**PAGE EXCERPT:**
*** Begin section ***
I’m definitely not claiming that this is an authentic recipe. It is something I put together based on the ingredients listed on ready-to-eat tins and from my experiences eating the dish at hotels several times over. The black-eyed peas (also called ‘cowpeas’) make for a great (and cheaper) substitute for white beans, and I think the dish tastes just as lovely made at home as the ones I have had while on vacations.

Monsoon treats for the Shhh Cooking Secretly Challenge

I am sharing this recipe in association with the Shhh Cooking Secretly Challenge.

The Shhh Cooking Secretly Challenge is undertaken by a group of passionate food bloggers, who share recipes based on a pre-determined theme every month. Group members are paired together every month, with each pair exchanging two ingredients secretly. These two ingredients are then used by each pair to create a dish that fits the month’s theme.
*** End section ***
**WORK REQUIRED:**
Answer these from the baked beans-style recipe post, the text on black-eyed peas and the cooking challenge:
1. By what other name are black-eyed peas known?
2. Who undertakes the Shhh Cooking Secretly Challenge?
3. How many ingredients does each pair exchange secretly?

**SUPPLIED DATA:**
*** Begin section ***
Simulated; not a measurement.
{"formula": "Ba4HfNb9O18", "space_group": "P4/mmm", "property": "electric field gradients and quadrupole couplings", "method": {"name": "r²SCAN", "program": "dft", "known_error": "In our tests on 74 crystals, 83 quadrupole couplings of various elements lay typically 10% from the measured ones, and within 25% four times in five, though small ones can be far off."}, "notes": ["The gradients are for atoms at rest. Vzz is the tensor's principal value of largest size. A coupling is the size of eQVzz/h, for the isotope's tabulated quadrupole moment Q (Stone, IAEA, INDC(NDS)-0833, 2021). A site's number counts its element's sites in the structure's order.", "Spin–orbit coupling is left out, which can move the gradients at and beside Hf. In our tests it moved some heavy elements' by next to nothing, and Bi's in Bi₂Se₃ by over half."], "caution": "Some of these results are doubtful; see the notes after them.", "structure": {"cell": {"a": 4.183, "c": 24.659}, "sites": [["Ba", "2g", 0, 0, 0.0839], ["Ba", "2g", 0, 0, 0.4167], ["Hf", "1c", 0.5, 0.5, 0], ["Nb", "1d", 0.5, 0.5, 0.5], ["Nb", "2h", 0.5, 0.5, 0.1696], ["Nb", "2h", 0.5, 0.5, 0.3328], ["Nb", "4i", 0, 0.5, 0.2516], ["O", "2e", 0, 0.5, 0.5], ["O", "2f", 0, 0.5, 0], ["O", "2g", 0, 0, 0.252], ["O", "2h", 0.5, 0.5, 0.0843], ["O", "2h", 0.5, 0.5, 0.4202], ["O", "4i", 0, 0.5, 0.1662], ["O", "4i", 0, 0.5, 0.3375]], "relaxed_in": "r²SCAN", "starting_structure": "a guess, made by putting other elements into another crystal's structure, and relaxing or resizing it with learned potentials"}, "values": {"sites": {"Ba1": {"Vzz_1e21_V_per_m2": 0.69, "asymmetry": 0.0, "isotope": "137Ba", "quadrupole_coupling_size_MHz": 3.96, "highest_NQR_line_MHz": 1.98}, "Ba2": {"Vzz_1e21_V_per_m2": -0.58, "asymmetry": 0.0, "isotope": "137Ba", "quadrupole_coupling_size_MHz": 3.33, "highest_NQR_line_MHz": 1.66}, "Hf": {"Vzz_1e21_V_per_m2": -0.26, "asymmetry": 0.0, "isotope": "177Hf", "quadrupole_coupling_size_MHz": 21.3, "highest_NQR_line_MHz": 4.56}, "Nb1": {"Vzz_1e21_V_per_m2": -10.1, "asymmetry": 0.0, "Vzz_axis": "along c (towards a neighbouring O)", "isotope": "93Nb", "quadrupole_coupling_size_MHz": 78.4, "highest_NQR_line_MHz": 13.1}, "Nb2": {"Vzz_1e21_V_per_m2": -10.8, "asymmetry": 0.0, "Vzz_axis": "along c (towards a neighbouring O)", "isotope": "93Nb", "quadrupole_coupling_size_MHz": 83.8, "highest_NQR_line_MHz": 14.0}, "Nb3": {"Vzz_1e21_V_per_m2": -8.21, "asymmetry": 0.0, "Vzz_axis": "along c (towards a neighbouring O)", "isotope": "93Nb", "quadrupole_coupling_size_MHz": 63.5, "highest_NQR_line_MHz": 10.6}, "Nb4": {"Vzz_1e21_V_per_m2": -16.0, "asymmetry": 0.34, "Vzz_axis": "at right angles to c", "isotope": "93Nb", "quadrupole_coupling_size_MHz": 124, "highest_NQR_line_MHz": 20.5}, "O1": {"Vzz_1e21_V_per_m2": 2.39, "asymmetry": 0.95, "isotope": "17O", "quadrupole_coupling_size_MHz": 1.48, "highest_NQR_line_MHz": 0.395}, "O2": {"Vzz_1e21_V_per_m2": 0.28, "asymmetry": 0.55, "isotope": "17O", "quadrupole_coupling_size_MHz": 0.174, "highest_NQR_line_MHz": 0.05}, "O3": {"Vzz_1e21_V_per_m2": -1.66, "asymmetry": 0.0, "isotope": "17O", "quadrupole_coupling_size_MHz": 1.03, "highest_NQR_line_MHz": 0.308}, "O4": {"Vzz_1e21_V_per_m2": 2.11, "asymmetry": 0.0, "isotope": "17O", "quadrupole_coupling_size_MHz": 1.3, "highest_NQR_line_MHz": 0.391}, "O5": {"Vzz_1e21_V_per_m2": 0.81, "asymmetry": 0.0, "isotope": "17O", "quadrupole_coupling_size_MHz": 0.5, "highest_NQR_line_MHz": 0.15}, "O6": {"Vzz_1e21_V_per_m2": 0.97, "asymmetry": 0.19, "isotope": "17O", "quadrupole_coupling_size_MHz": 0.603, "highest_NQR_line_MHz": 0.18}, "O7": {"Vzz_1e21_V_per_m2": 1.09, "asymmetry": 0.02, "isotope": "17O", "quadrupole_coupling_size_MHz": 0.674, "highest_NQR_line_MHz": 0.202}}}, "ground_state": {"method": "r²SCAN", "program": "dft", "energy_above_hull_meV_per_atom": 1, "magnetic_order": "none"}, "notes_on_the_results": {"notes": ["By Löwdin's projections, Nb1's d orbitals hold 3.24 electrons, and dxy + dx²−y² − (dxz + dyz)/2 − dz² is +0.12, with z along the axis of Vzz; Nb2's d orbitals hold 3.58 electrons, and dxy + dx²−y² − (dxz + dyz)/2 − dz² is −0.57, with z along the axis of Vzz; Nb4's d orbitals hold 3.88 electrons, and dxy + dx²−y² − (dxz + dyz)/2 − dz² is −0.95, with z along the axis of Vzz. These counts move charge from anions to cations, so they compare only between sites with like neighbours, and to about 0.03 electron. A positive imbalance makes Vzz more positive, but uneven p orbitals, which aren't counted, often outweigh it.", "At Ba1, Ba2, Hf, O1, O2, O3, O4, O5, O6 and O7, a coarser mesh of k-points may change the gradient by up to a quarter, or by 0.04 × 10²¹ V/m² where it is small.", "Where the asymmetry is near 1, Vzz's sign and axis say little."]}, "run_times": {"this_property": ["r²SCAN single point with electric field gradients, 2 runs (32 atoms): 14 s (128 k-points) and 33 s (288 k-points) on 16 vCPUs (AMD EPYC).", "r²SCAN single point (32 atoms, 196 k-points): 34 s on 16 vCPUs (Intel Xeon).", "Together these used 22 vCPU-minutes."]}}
*** End section ***
**RESPONSE:**
1. Cowpeas
2. A group of passionate food bloggers
3. Two